Why the stock market—not the Strait of Hormuz—is the real battlefield
Why the stock market—not the Strait of Hormuz—is the real battlefield
Why the stock market—not the Strait of Hormuz—is the real battlefield
James Quillian, Economist, Political Analyst, Natural Law
Throughout history, power has always behaved according to its nature. When a group gains enough control over the resources of others, it uses that control to shape events in its favor. No announcements are made. No declarations are issued. Power simply acts.

Today is no different. The entities that influence American policy—especially foreign policy—depend on one thing above all else: inflated asset values.
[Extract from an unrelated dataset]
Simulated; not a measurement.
{"formula": "RbTlPb2F6", "space_group": "Amm2", "property": "effective masses", "method": {"name": "r²SCAN without spin–orbit coupling or phonons, as the bare bands' conductivity masses, averaged over each edge's carriers at 300 K", "program": "The DFT code and BoltzTraP2 26.3.1", "known_error": "Without spin–orbit coupling, masses in compounds of Tl, Pb, Bi, Po or At can be far off, and in our tests on two lead chalcogenides were about four times the measured ones or more."}, "notes": ["A carrier's mass is the harmonic mean over directions.", "The distance to the next band is the least at one k-point, among the states within 0.1 eV of the edge.", "Spin–orbit coupling on its heavy atoms can change the masses markedly.", "Coordinates of k are in the reciprocal axes of the conventional cell.", "The remaining notes are on the crystal's structure and ground state.", "Without spin–orbit coupling, the gap in r²SCAN of a halide of Tl or Pb is typically about 10% too narrow.", "With spin–orbit coupling a gap in r²SCAN is usually too narrow, so it needn't be nearer the real one than the gap without."], "structure": {"cell": {"a": 4.667, "b": 8.992, "c": 9.848}, "sites": [["Rb", "2a", 0, 0, 0], ["Tl", "2a", 0, 0, 0.4361], ["Pb", "4e", 0.5, 0.2374, 0.7175], ["F", "2b", 0.5, 0, 0.1771], ["F", "2b", 0.5, 0, 0.8361], ["F", "4d", 0, 0.2044, 0.2457], ["F", "4e", 0.5, 0.1903, 0.4344]], "relaxed_in": "r²SCAN", "starting_structure": "a calculated one, made by putting other elements into a structure from the Materials Project or the Crystallography Open Database and relaxing it with the learned potential PET-OMat"}, "values": {"electron_mass_mₑ": 0.75, "electron_masses_by_direction_mₑ": {"along a": 0.51, "along c": 0.84, "along b": 1.1}, "electron_density_of_states_mass_mₑ": 0.76, "effective_density_of_conduction_states_at_300_K_per_cm3": 1.7e+19, "conduction_bottom_at": "zone-boundary point k = (0.5, 0, 1)", "distance_to_the_next_conduction_band_eV": 0.49, "hole_mass_mₑ": 1.1, "hole_masses_by_direction_mₑ": {"along c": 0.93, "along b": 0.99, "along a": 1.4}, "hole_density_of_states_mass_mₑ": 1.1, "effective_density_of_valence_states_at_300_K_per_cm3": 2.7e+19, "valence_top_at": "zone-boundary point k = (0.5, 0, 0)", "distance_to_the_next_valence_band_eV": 0.92}, "ground_state": {"method": "r²SCAN", "program": "dft", "energy_above_hull_meV_per_atom": 33, "magnetic_order": "none"}, "run_times": {"this_property": ["r²SCAN single point with band energies (10 atoms, 48 k-points, bands at 52 k-points): 19 s on 4 vCPUs (Intel Xeon).", "r²SCAN single point with band energies, 4 runs (10 atoms, 48 k-points): from 6 s (bands at 211 k-points) to 21 s (bands at 320 k-points) on 16 vCPUs, summing to 47 s.", "BoltzTraP2, band interpolation and Boltzmann transport (10 atoms, 2 bands, 476 irreducible k-points): 3 s on 4 vCPUs (AMD EPYC).", "Together these used 14 vCPU-minutes."]}}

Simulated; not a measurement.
{"series": "Guests in place of Ni at the Σ5 (310)[001] symmetric tilt boundary of NiAl (CsCl type)", "what_changes": "the guest", "about": "These values are gathered from the members' own records, and the series may have further members that aren't given here. A pair of members is compared in the methods that have both. The methods disagree on it if two put it in opposite orders, each by more than any stated margin, and it's otherwise too close to tell if one is within that margin. Signs are counted likewise. A percentage is null where the mean size is within the margin. Agreement between methods doesn't show that they're right.", "quantities": [{"quantity": "segregation energy, in eV: the guest's lowest form at the boundary less its lowest in the bulk, so negative where it's bound", "methods_and_checks": [{"for": ["Mg in place of Ni", "Al in place of Ni", "Si in place of Ni", "P in place of Ni", "S in place of Ni", "Cl in place of Ni", "Ti in place of Ni", "Cu in place of Ni", "Zn in place of Ni", "Zr in place of Ni", "Mo in place of Ni", "Ru in place of Ni", "Ag in place of Ni", "Sn in place of Ni", "Ta in place of Ni", "W in place of Ni"], "about": "r²SCAN relaxations, from a learned potential's search, with the other methods as single points on those structures, scaled to their own lattices. They're at 0 K, with one guest in a small periodic cell. A guest is kept to its named sort of site, in the bulk too, though it may prefer another. In our tests on 6 cases in conducting compounds, twice the area moved the lowest segregation energy by 0.03 eV on average (3% of the mean size, and at most 0.05 eV), and the change in the work of separation by 0.02 eV on average (2% of the mean size, and at most 0.03 eV). Harder searches on other potentials found a form over 0.05 eV lower, in the bulk or at the boundary, in 1 of 20 random cases, and on the faces in 1 of 20. The wider cells were of NiAl, RuAl and TiN, the searches were in those, ZrN and TaN, and neither had a silicide or an antisite. Too few measurements could be compared to pass or fail our segregation energies in conducting compounds. Against the only one, a loosely measured free energy in NiAl, r²SCAN bound the guest too strongly, by 438% of the measured size."}, {"for": ["Mn in place of Ni", "Co in place of Ni"], "about": "r²SCAN relaxations, from a learned potential's search, with the other methods as single points on those structures, scaled to their own lattices. They're at 0 K, with one guest in a small periodic cell. A guest is kept to its named sort of site, in the bulk too, though it may prefer another. In our tests on 6 cases in conducting compounds, twice the area moved the lowest segregation energy by 0.03 eV on average (3% of the mean size, and at most 0.05 eV), and the change in the work of separation by 0.02 eV on average (2% of the mean size, and at most 0.03 eV). Harder searches on other potentials found a form over 0.05 eV lower, in the bulk or at the boundary, in 1 of 20 random cases, and on the faces in 1 of 20. The wider cells were of NiAl, RuAl and TiN, the searches were in those, ZrN and TaN, and neither had a silicide or an antisite. Too few measurements could be compared to pass or fail our segregation energies in conducting compounds. Against the only one, a loosely measured free energy in NiAl, r²SCAN bound the guest too strongly, by 438% of the measured size."}], "members": [{"member": "Mg in place of Ni", "r²SCAN": -1.13, "PBEsol": -1.16, "RPBE": -1.07}, {"member": "Al in place of Ni", "r²SCAN": -0.93, "PBEsol": -1.0, "RPBE": -0.88}, {"member": "Si in place of Ni", "r²SCAN": -1.57, "PBEsol": -1.48, "RPBE": -1.38}, {"member": "P in place of Ni", "r²SCAN": -2.16, "PBEsol": -1.93, "RPBE": -1.79}, {"member": "S in place of Ni", "r²SCAN": -1.99, "PBEsol": -1.69, "RPBE": -1.54}, {"member": "Cl in place of Ni", "r²SCAN": -2.0, "PBEsol": -1.73, "RPBE": -1.64}, {"member": "Ti in place of Ni", "r²SCAN": -1.66, "PBEsol": -1.54, "RPBE": -1.42}, {"member": "Mn in place of Ni", "r²SCAN": -0.69, "PBEsol": -0.43, "RPBE": -0.5}, {"member": "Co in place of Ni", "r²SCAN": -0.02, "PBEsol": 0.02, "RPBE": 0.02}, {"member": "Cu in place of Ni", "r²SCAN": -0.26, "PBEsol": -0.26, "RPBE": -0.25}, {"member": "Zn in place of Ni", "r²SCAN": -0.64, "PBEsol": -0.63, "RPBE": -0.62}, {"member": "Zr in place of Ni", "r²SCAN": -2.67, "PBEsol": -2.46, "RPBE": -2.26}, {"member": "Mo in place of Ni", "r²SCAN": -1.26, "PBEsol": -1.17, "RPBE": -1.02}, {"member": "Ru in place of Ni", "r²SCAN": -0.4, "PBEsol": -0.36, "RPBE": -0.3}, {"member": "Ag in place of Ni", "r²SCAN": -0.82, "PBEsol": -0.73, "RPBE": -0.71}, {"member": "Sn in place of Ni", "r²SCAN": -1.82, "PBEsol": -1.79, "RPBE": -1.67}, {"member": "Ta in place of Ni", "r²SCAN": -2.23, "PBEsol": -2.02, "RPBE": -1.83}, {"member": "W in place of Ni", "r²SCAN": -1.46, "PBEsol": -1.34, "RPBE": -1.17}], "agreement": {"margin": 0.05, "PBEsol against r²SCAN": {"on_each_member's_sign": {"agree": 17, "disagree": 0, "too_close_to_tell": 1}, "on_each_pair's_order": {"agree": 148, "disagree": 2, "too_close_to_tell": 3}, "mean_difference": 0.112, "mean_absolute_difference_as_percent_of_the_mean_size": 9.3, "mean_absolute_difference_in_changes_between_members_as_percent_of_their_mean_size": 14.6}, "RPBE against r²SCAN": {"on_each_member's_sign": {"agree": 17, "disagree": 0, "too_close_to_tell": 1}, "on_each_pair's_order": {"agree": 145, "disagree": 1, "too_close_to_tell": 7}, "mean_difference": 0.204, "mean_absolute_difference_as_percent_of_the_mean_size": 15.5, "mean_absolute_difference_in_changes_between_members_as_percent_of_their_mean_size": 19.4}}}, {"quantity": "change in the ideal work of separation, in eV for each guest, when the boundary is parted into two free faces, with the guest in its lowest form on or just under either face", "methods_and_checks": [{"for": ["Mg in place of Ni", "Al in place of Ni", "Si in place of Ni", "P in place of Ni", "S in place of Ni", "Cl in place of Ni", "Ti in place of Ni", "Cu in place of Ni", "Zn in place of Ni", "Zr in place of Ni", "Mo in place of Ni", "Ru in place of Ni", "Ag in place of Ni", "Sn in place of Ni", "Ta in place of Ni", "W in place of Ni"], "about": "r²SCAN relaxations, from a learned potential's search, with the other methods as single points on those structures, scaled to their own lattices. They're at 0 K, with one guest in a small periodic cell. A guest is kept to its named sort of site, in the bulk too, though it may prefer another. In our tests on 6 cases in conducting compounds, twice the area moved the lowest segregation energy by 0.03 eV on average (3% of the mean size, and at most 0.05 eV), and the change in the work of separation by 0.02 eV on average (2% of the mean size, and at most 0.03 eV). Harder searches on other potentials found a form over 0.05 eV lower, in the bulk or at the boundary, in 1 of 20 random cases, and on the faces in 1 of 20. The wider cells were of NiAl, RuAl and TiN, the searches were in those, ZrN and TaN, and neither had a silicide or an antisite. Too few measurements could be compared to pass or fail our changes to cohesion in conducting compounds. r²SCAN had the right sign for 0 of 2 guests that mechanical tests find to strengthen NiAl's boundaries, or for 2 of 2 with the guest left where the cut finds it. No other compound was checked."}, {"for": ["Mn in place of Ni", "Co in place of Ni"], "about": "r²SCAN relaxations, from a learned potential's search, with the other methods as single points on those structures, scaled to their own lattices. They're at 0 K, with one guest in a small periodic cell. A guest is kept to its named sort of site, in the bulk too, though it may prefer another. In our tests on 6 cases in conducting compounds, twice the area moved the lowest segregation energy by 0.03 eV on average (3% of the mean size, and at most 0.05 eV), and the change in the work of separation by 0.02 eV on average (2% of the mean size, and at most 0.03 eV). Harder searches on other potentials found a form over 0.05 eV lower, in the bulk or at the boundary, in 1 of 20 random cases, and on the faces in 1 of 20. The wider cells were of NiAl, RuAl and TiN, the searches were in those, ZrN and TaN, and neither had a silicide or an antisite. Too few measurements could be compared to pass or fail our changes to cohesion in conducting compounds. r²SCAN had the right sign for 0 of 2 guests that mechanical tests find to strengthen NiAl's boundaries, or for 2 of 2 with the guest left where the cut finds it. No other compound was checked."}], "members": [{"member": "Mg in place of Ni", "note": "In r²SCAN, on the faces, the cell without the guest is magnetic, which may be an artefact.", "r²SCAN": -1.73, "PBEsol": -1.76, "RPBE": -1.39}, {"member": "Al in place of Ni", "note": "In r²SCAN, on the faces, the cell without the guest is magnetic, which may be an artefact.", "r²SCAN": -1.21, "PBEsol": -1.17, "RPBE": -0.95}, {"member": "Si in place of Ni", "note": "In r²SCAN, on the faces, the cell without the guest is magnetic, which may be an artefact.", "r²SCAN": -1.17, "PBEsol": -1.1, "RPBE": -0.94}, {"member": "P in place of Ni", "note": "In r²SCAN, on the faces, the cell without the guest is magnetic, which may be an artefact.", "r²SCAN": -1.41, "PBEsol": -1.33, "RPBE": -1.22}, {"member": "S in place of Ni", "note": "In r²SCAN, on the faces, the cell without the guest is magnetic, which may be an artefact.", "r²SCAN": -2.68, "PBEsol": -2.5, "RPBE": -2.54}, {"member": "Cl in place of Ni", "note": "In r²SCAN, on the faces, the cell without the guest is magnetic, which may be an artefact.", "r²SCAN": -4.21, "PBEsol": -3.85, "RPBE": -3.85}, {"member": "Ti in place of Ni", "note": "In r²SCAN, on the faces, the cell without the guest is magnetic, which may be an artefact.", "r²SCAN": -0.15, "PBEsol": -0.05, "RPBE": 0.11}, {"member": "Mn in place of Ni", "note": "In r²SCAN, on the faces, the cell without the guest is magnetic, which may be an artefact.", "r²SCAN": -0.69, "PBEsol": -0.22, "RPBE": -0.3}, {"member": "Co in place of Ni", "note": "In r²SCAN, on the faces, the cell without the guest is magnetic, which may be an artefact.", "r²SCAN": -0.04, "PBEsol": 0.07, "RPBE": 0.05}, {"member": "Cu in place of Ni", "note": "In r²SCAN, on the faces, the cell without the guest is magnetic, which may be an artefact.", "r²SCAN": -0.5, "PBEsol": -0.5, "RPBE": -0.47}, {"member": "Zn in place of Ni", "note": "In r²SCAN, on the faces, the cell without the guest is magnetic, which may be an artefact.", "r²SCAN": -1.1, "PBEsol": -1.1, "RPBE": -1.02}, {"member": "Zr in place of Ni", "note": "In r²SCAN, on the faces, the cell without the guest is magnetic, which may be an artefact.", "r²SCAN": -0.67, "PBEsol": -0.58, "RPBE": -0.31}, {"member": "Mo in place of Ni", "note": "In r²SCAN, on the faces, the cell without the guest is magnetic, which may be an artefact.", "r²SCAN": 0.46, "PBEsol": 0.42, "RPBE": 0.35}, {"member": "Ru in place of Ni", "note": "In r²SCAN, on the faces, the cell without the guest is magnetic, which may be an artefact.", "r²SCAN": 0.15, "PBEsol": 0.14, "RPBE": 0.11}, {"member": "Ag in place of Ni", "note": "In r²SCAN, on the faces, the cell without the guest is magnetic, which may be an artefact.", "r²SCAN": -1.19, "PBEsol": -1.11, "RPBE": -1.12}, {"member": "Sn in place of Ni", "note": "In r²SCAN, on the faces, the cell without the guest is magnetic, which may be an artefact.", "r²SCAN": -2.93, "PBEsol": -2.71, "RPBE": -2.53}, {"member": "Ta in place of Ni", "note": "In r²SCAN, on the faces, the cell without the guest is magnetic, which may be an artefact.", "r²SCAN": 0.66, "PBEsol": 0.6, "RPBE": 0.63}, {"member": "W in place of Ni", "note": "In r²SCAN, on the faces, the cell without the guest is magnetic, which may be an artefact.", "r²SCAN": 0.59, "PBEsol": 0.53, "RPBE": 0.45}], "agreement": {"margin": 0.05, "PBEsol against r²SCAN": {"on_each_member's_sign": {"agree": 16, "disagree": 0, "too_close_to_tell": 2}, "on_each_pair's_order": {"agree": 146, "disagree": 1, "too_close_to_tell": 6}, "mean_difference": 0.0889, "mean_absolute_difference_as_percent_of_the_mean_size": 9.3, "mean_absolute_difference_in_changes_between_members_as_percent_of_their_mean_size": 10.5}, "RPBE against r²SCAN": {"on_each_member's_sign": {"agree": 16, "disagree": 1, "too_close_to_tell": 1}, "on_each_pair's_order": {"agree": 142, "disagree": 5, "too_close_to_tell": 6}, "mean_difference": 0.16, "mean_absolute_difference_as_percent_of_the_mean_size": 16.3, "mean_absolute_difference_in_changes_between_members_as_percent_of_their_mean_size": 14.2}}}]}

Their wealth is not stored in factories, land, or productive capacity. It is stored in the stock market. And because their influence over lawmakers is purchased with that wealth, a decline in the market, especially a crash, would destroy the very resources they use to shape national decisions.
If their wealth collapses, their influence collapses. And when their influence collapses, lawmakers become far more inclined to represent the people who elected them. This is the real pressure point in the current war effort.

Natural law makes the situation obvious. People often ask how I “know” the stock market is rigged. Natural law gives us the answer. If a group has both the power and the means to rig the market in its favor, why wouldn’t it? What force would stop them? What incentive would restrain them?
After fifty years of technical analysis, I recognize patterns that do not occur in free markets. Beginning in the early 2000s, the market began displaying behaviors that were impossible under natural trading conditions. The most obvious is this: the market now rises on low volume more easily than it rises on high volume. That cannot happen unless the buying pressure is artificial.
Intraday charts reveal the same thing. With rare exceptions, the market is manicured second by second. The “buy the dip” reflex—once considered reckless—is now a profitable strategy because the system is engineered to reward it. Traders buy the instant news is announced, not because the news justifies it, but because the pattern has been programmed into the market itself. These are not theories. They are observable facts.
The system began decades ago. The practice of centrally controlling the stock market started during the Reagan administration and has continued ever since, growing more sophisticated with each passing year. Rising asset values have replaced real economic growth as the engine of American GDP. Debt is created not to fund productivity, but to inflate asset prices. Who complains when their assets rise? Who objects when their retirement accounts swell? Who questions the mechanism behind the prosperity?
This is why panic erupts at the top whenever the market even hints at a correction. A bear market is not merely an economic event. It is a political threat. It endangers the wealth of the entities whose influence depends on inflated valuations. And that brings us to the war.
The public is told that the war against Iran is about the Strait of Hormuz. The narrative says the strait must remain open, that global energy flows depend on it, and that geopolitical stability requires American involvement. But this is not the true hierarchy of priorities.
If the stock market crashes, the Strait of Hormuz becomes secondary. If the market collapses, the war effort collapses with it. If the valuations of the powerful evaporate, their influence evaporates. The war is not sustained by national will. It is sustained by asset prices.
The entities that benefit from the conflict rely on a rising market to maintain their political leverage. Without that leverage, lawmakers revert to representing the voters who put them in office. The entire structure of influence shifts. This is why the market must be held up at all costs.
Artificial systems can be maintained for long periods, but not forever. When reality finally asserts itself, the correction is not gentle. It is decisive. A market built on debt, manipulation, and political necessity cannot rise indefinitely. And a war effort built on that same artificial foundation cannot continue once the foundation breaks.
When the market falls, the wealth of the influential disappears. Their political leverage collapses. Lawmakers regain independence. The war effort loses its financial engine. National priorities realign with public interest. This is not speculation. It is natural law.
Power behaves according to its nature. So does reality. And when the two collide, reality wins.